--- Work request ---
Every entry must be copied word for word.

--- Extracted information ---
tetragonal K2TaAlO6 (P4/mmm), P4/mmm order with 67% unlike pairs; PBEsol+SOC; volume: 12 Å³ per atom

When YF3 (Pnma) is measured, the volume is 11.95 Å³/atom (diffraction). We ran PET-MAD (a learned potential that was trained on r2SCAN), at its own relaxed structure and not DFT's on beta-yttrium fluoride and found that its volume is 12.0 A^3/atom.
Measurements on W18O49 (P2/m) find a volume of 13.13 Å³/atom (diffraction). We ran DFT-HSE06 on γ-tungsten oxide (W18O49) and found that its volume is 13.1 A^3/atom.
Measurements on Rb4Ge(P2S6)2 (C2/c) find a volume of 27.35 Å³/atom (293 K, diffraction). When Rb4Ge(P2S6)2 in C2/c is calculated with DFT-PBE, the volume is 30.7 A^3/atom.
When WAl4 intermetallic in Cm is calculated with PET-OMATPES (a learned potential that was trained on r2SCAN), at its own relaxed structure and not DFT's, the volume is 15.8 A^3/atom.
In the lab, MgCr2O4 (Fd-3m) shows a volume of 10.32 Å³/atom (293 K, diffraction). We ran HSE06+D3 on MgCr2O4 in Cmcm and found that its volume is 9.1 A^3/atom.
In experiments on FeSiO3 (Pbca), the formation enthalpy is -1195 kJ/mol (orthorhombic). We ran HSE06+D3 on ferrous metasilicate in Pbca (remark: D3 may have made this false) and found that its heat of formation is -2.46 eV per atom.
When CuCrO2 in R-3m is calculated with r2SCAN+D4 (remark: the highest polar mode's), the zone-center TO phonon frequency is 698 cm-1.
When CdTe (F-43m) is measured, the highest zone-centre phonon is 141 cm⁻¹ (Raman scattering). When cadmium telluride is calculated with HSEsol (remark: without LO-TO splitting), the highest-frequency Γ mode without LO–TO splitting is 144 cm-1.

--- Reply ---
tetragonal K2TaAlO6 (P4/mmm), P4/mmm order with 67% unlike pairs; PBEsol+SOC; volume: 12 Å³ per atom

When YF3 (Pnma) is measured, the volume is 11.95 Å³/atom (diffraction). We ran PET-MAD (a learned potential that was trained on r2SCAN), at its own relaxed structure and not DFT's on beta-yttrium fluoride and found that its volume is 12.0 A^3/atom.
Measurements on W18O49 (P2/m) find a volume of 13.13 Å³/atom (diffraction). We ran DFT-HSE06 on γ-tungsten oxide (W18O49) and found that its volume is 13.1 A^3/atom.
Measurements on Rb4Ge(P2S6)2 (C2/c) find a volume of 27.35 Å³/atom (293 K, diffraction). When Rb4Ge(P2S6)2 in C2/c is calculated with DFT-PBE, the volume is 30.7 A^3/atom.
When WAl4 intermetallic in Cm is calculated with PET-OMATPES (a learned potential that was trained on r2SCAN), at its own relaxed structure and not DFT's, the volume is 15.8 A^3/atom.
In the lab, MgCr2O4 (Fd-3m) shows a volume of 10.32 Å³/atom (293 K, diffraction). We ran HSE06+D3 on MgCr2O4 in Cmcm and found that its volume is 9.1 A^3/atom.
In experiments on FeSiO3 (Pbca), the formation enthalpy is -1195 kJ/mol (orthorhombic). We ran HSE06+D3 on ferrous metasilicate in Pbca (remark: D3 may have made this false) and found that its heat of formation is -2.46 eV per atom.
When CuCrO2 in R-3m is calculated with r2SCAN+D4 (remark: the highest polar mode's), the zone-center TO phonon frequency is 698 cm-1.
When CdTe (F-43m) is measured, the highest zone-centre phonon is 141 cm⁻¹ (Raman scattering). When cadmium telluride is calculated with HSEsol (remark: without LO-TO splitting), the highest-frequency Γ mode without LO–TO splitting is 144 cm-1.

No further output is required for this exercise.